On behalf of the Black Alliance for Educational Options (BAEO), I congratulate President Barack Obama for becoming the 44th President of the United States. His acceptance of the oath of office with hand laid on Abraham Lincoln’s Bible birthed a new kind of freedom in the American Republic.
Obama’s presidency, as have past presidencies, ushers in a bold opportunity for the nation to address critical policy issues of the day. In Lincoln’s America, slavery reigned as a critical issue of the day. In Obama’s America, another form of slavery reigns supreme.
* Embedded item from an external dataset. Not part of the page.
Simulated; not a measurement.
{"formula": "RbMg2Cd2Sb3", "space_group": "P-4m2", "property": "refractive index and optical absorption", "method": {"name": "r²SCAN+rVV10 by independent particles, moved to HSE06's gap, without excitons, local fields, phonons or spin–orbit coupling", "program": "dft", "known_error": "In our tests on 54 crystals with direct gaps over 1.2 eV, it missed the refractive index measured below the gap by 3% on average, while Abbe numbers were about a quarter too high, and absorption near the edge was often only half the measured."}, "notes": ["If p, d or f levels of Sb form a band edge, spin–orbit coupling mixes them, which can brighten a weak or forbidden transition, though not one that parity forbids, and can shrink the spread between polarisations.", "The remaining notes are on the crystal's structure and ground state.", "Without spin–orbit coupling, a narrow gap in r²SCAN+rVV10 of a compound of Sb, Te, Hg or Tl can be too wide as well as too narrow.", "With spin–orbit coupling a gap in r²SCAN+rVV10 is usually too narrow, so it needn't be nearer the real one than the gap without."], "caution": "Some of these results are doubtful; see the notes after them.", "values": {"refractive_index_at_long_wavelengths": 3.26, "electronic_permittivity": 10.6, "refractive_index_at_589_nm": 4.28, "refractive_index_at_589_nm_by_polarisation": {"across c": 4.14, "along c": 4.54}, "birefringence_at_long_wavelengths": 0.089, "birefringence_at_589_nm": 0.401, "abbe_number": null, "onset_of_direct_absorption_at_1_per_μm_eV": 1.52, "onset_above_band_gap_eV": 0.56, "onset_of_direct_absorption_at_10_per_μm_eV": 2.13, "direct_absorption_at_589_nm_per_μm": 8.6, "efficiency_of_an_ideal_solar_cell_0.5_μm_thick_by_direct_absorption_percent": 19.5}, "structure": {"cell": {"a": 4.673, "c": 11.228}, "sites": [["Rb", "1a", 0, 0, 0], ["Mg", "2g", 0, 0.5, 0.3349], ["Cd", "2g", 0, 0.5, 0.6655], ["Sb", "1d", 0, 0, 0.5], ["Sb", "2f", 0.5, 0.5, 0.1904]], "relaxed_in": "r²SCAN+rVV10", "starting_structure": "a calculated one from the Open Quantum Materials Database"}, "ground_state": {"method": "r²SCAN+rVV10", "program": "dft", "energy_above_hull_meV_per_atom": 0, "magnetic_order": "none"}, "notes_on_the_results": {"notes": ["Every transition is moved up by 0.14 eV, which makes the least direct gap 0.98 eV, as in HSE06. The band gap in HSE06 is 0.95 eV, and without phonons nothing is absorbed between the two.", "The transition across r²SCAN+rVV10's least direct gap, at Γ, is forbidden or nearly so: its Kane energy 2|p|²/m is under 0.01 eV. The first transition at that point whose mean Kane energy is 1 eV or more lies 0.45 eV higher.", "Direct absorption that is under 1 per μm, but can still matter in a thick piece, begins at the least direct gap of 0.98 eV.", "Some polarisation reaches 1 per μm at 1.43 eV, and at 1.56 eV all of them do, a spread of 0.13 eV. By axis, it is first reached at 1.56 eV across c and 1.43 eV along c.", "Up to 8 eV, the mean ε₂, smoothed by 0.1 eV, has a peak of 25 at 3.9 eV.", "Light of 589 nm lies above the direct gap, so the index there is the real part of a complex one, which we haven't tested and which can change fast with the wavelength. The mean index rises by 0.3786 from 656 to 486 nm, for an Abbe number of 8.7, which doesn't count, since the crystal absorbs at or near those wavelengths.", "Sunlight (AM1.5G) offers 50.8 mA/cm² above the band gap of 0.95 eV, of which a film 500 nm thick on a mirror, with no reflection at its front, absorbs 32.4. With only the radiative loss of a perfect absorber with that gap, a film's efficiency would be 19.5%.", "Spin–orbit coupling, which is left out, narrows the least direct gap by 0.18 eV, and may move the onsets by as much. The absorption at 589 nm could then be much stronger.", "The onsets share the error of HSE06's gap. In our tests on 27 semiconductors to which it gave under 1 eV, HSE06 missed the measured gap by 0.2 eV on average."]}, "run_times": {"this_property": ["HSE06 single point with band energies (8 atoms, 64 k-points, bands at 2 k-points): 23 s on 16 vCPUs (Intel Xeon).", "r²SCAN+rVV10 single point with independent-particle optics (8 atoms, 128 k-points, 101 bands, k·p interpolation between the k-points): 73 s on 4 vCPUs (Intel Xeon).", "r²SCAN+rVV10 single point with independent-particle optics (8 atoms, 128 k-points, 1 k-point for the optics, 14 empty bands): 40 s on 4 vCPUs (Intel Xeon).", "Together these used 14 vCPU-minutes."]}}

President Lincoln in his first inaugural speech delivered on March 4, 1861 reiterated a theme employed during his campaign for the executive office: “I have no purpose, directly or indirectly, to interfere with the institution of slavery in the States where it exists.” Yet the rush for liberty upset the natural order of things.
Lincoln’s actions after his inauguration as the 16th President of the United States proved decisive in uprooting the peculiar institution; thus opening 148 years later the doors of the White House—built by slave labor—to a beautiful Black family with millions of cheering, multicolored faces waving America’s red, white and blue flag from sea to shining sea.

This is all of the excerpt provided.